Erlang on Xen may be deployed in private as well as public clouds. Public clouds, such as Amazom EC2, impose a set of constraints mostly on the communication infrastructure. For example, Amazon EC2, allows only TCP, UDP, and ICMP traffic.
Private clouds that allow unrestricted access to Dom0, the privileged Xen domain, do not have these constraints.
The clustering layer should be designed with public clouds in mind. When a functionality available only in private clouds is required it should be clearly marked as ‘private clouds only’ and a fallback mechanism should be available for public cloud deployments.
The unit of computation in Erlang is a ‘process’. Each process is identified by a unique Pid.
A process is executed within confines of a container called a ‘node’. A unique node identifier can be obtained trivially given a Pid. A process cannot be migrated to another node. A node can execute many thousand processes concurrently.
Each node runs on a physical server. A physical server can host dozens nodes. Nodes can be migrated between them. The id of the node must survive migration.
Nodes are attached to a network. Each node has a unique network address that survives migration between physical servers.
Each physical server belongs to a ‘data center’. Network connections within a single data center are more reliable and of much lower latency than connections between data centers.
Each node belongs to a single ‘node group’. Only nodes that belong to the same node group may exchange messages.
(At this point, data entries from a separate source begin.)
First-principles data

DFT-r2SCAN gives Zr3AsN [Cmcm] a hyperbolic window width of 0.00 eV and an interband ε_2 averaged over 800–2500 nm of 37. DFT-r2SCAN gives orthorhombic Ca₃Cu₂Ga₃ [#63] a hyperbolic window width of 0.00 eV and an interband ε_2 averaged over 800–2500 nm of 41.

DFT results

Task: estimate the hybrid DFT (HSE06) result for the Li_Pd defect (next to 7 Mg, 6 Pd and 1 Sn) in Mg5Pd6Sn in P2/m, #10 (1-in-12 replacement) (remark: doubtful: it includes the strain energy of another functional's geometry).
Answer: substitutional energy 1.15 eV

Task: estimate the hybrid DFT (HSE06) result for a film with its surfaces parallel to the (010) planes of Ti4Fe2As3 (film thickness ca. 11 Å, Miller–Bravais indices {10-10} in the hexagonal parent, Zr substitution at the outermost Ti positions).
Answer: theoretical band gap 0.00 eV

Q: What does hybrid DFT (HSE06) give for Sc4Ni3Sn in C2/m, #12?
A: The DOS near EF (about ±0.4 eV) is 0.503 states/eV per atom.

Q: What does r2SCAN+rVV10+SOC give for the (11-20) face of Sc2SbS in R-3m, #166 (9.5 Å thin film)?
A: The DOS near EF (about ±0.2 eV) is 0.460 states/eV per atom.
Computed values

Crystal; Space group; System; Functional; Result; measured
trigonal Mo4SSe4Te3; P3m1, #156; +3% equibiaxial strain in (0001); r2SCAN+rVV10; volume 23.1 Å³ per atom; -
AgAu3S2; C2/m; -; r²SCAN; electron effective mass 0.29 electron masses; -
trigonal Sn4Ge2Se3Te3; P3m1, #156; -; PET-OMat-S (machine-learned potential); "shear modulus (Hill average) 16.34 GPa; Young's modulus (Hill average) 41.46 GPa; elastic constant C11 63.96 GPa; elastic constant C12 19.62 GPa; elastic constant C13 21.43 GPa; elastic constant C33 31.60 GPa"; -
orthorhombic ordered Mg0.25Zn0.75O; Amm2, #38; -; vdW-DF-cx; volume 12.0 Å³ per atom; -
orthorhombic Ba2FeNbO6; Amm2, #38; -1% equibiaxial strain in (001); PBE; volume 13.6 Å³ per atom; -
monoclinic HfTi2NiSi4; Pm, #6; -; PBEsol; calculated band gap 0.00 eV; -
trigonal PbSi3Ge4; P3m1, #156; -; SevenNet-0 (machine-learned potential); formation energy 0.10 eV per atom; -
monoclinic ordered Ga0.75Al0.25N; Pm, #6; under uniaxial strain of +2.4% in the [010] direction; HSE06@PBE; calculated smallest direct gap 3.593 eV; Ga0.75Al0.25N (alloy, P63mc): band gap = 3.95 eV (film, 106 nm, 300 K, spectroscopic ellipsometry)
rhombohedral ordered Hf0.25Zr0.75O2; R-3m, #166; -; MACE-MPA-0+D3(BJ) (machine-learned potential); formation energy -3.58 eV per atom; -
K2V2O3F2; C2/m; -; r²SCAN; largest spin moment on one atom 1.750 μB; -
Ge2SSe; P21/m; +3.6% biaxial strain in the (001) plane, other dimensions held; rev-vdW-DF2; electron effective mass 0.29 electron masses; -
orthorhombic CoNi2Si6; Immm, #71; -0.8% equibiaxial strain in (001); GFN1-xTB (tight binding); volume 14.3 Å³ per atom; -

Communication between processes that belong to different node groups may be implemented by higher-level mechanism, such as persistent queues.
Nodes that belong to the same node group are necessarily runs on physical servers of a single data center.
The estimated number of model elements in a typical cluster:
The clustering layer does not assume that the underlying communication infrastructure is reliable. Rather, the opposite assumption is made. The same goes with reliability of nodes. They may and will fail from time to time and the clustering layer should be prepared to deal with it.
All elements of the model are unreliable. The following three types of failures are possible:
The model assumes that all failures follow Poisson distribution.
All communication between nodes happens over 9p-connections. Such connections are opened between each pair of nodes that need to exchange process messages or other information related to clustering. 9p-connections between nodes may be closed after a certain period of inactivity.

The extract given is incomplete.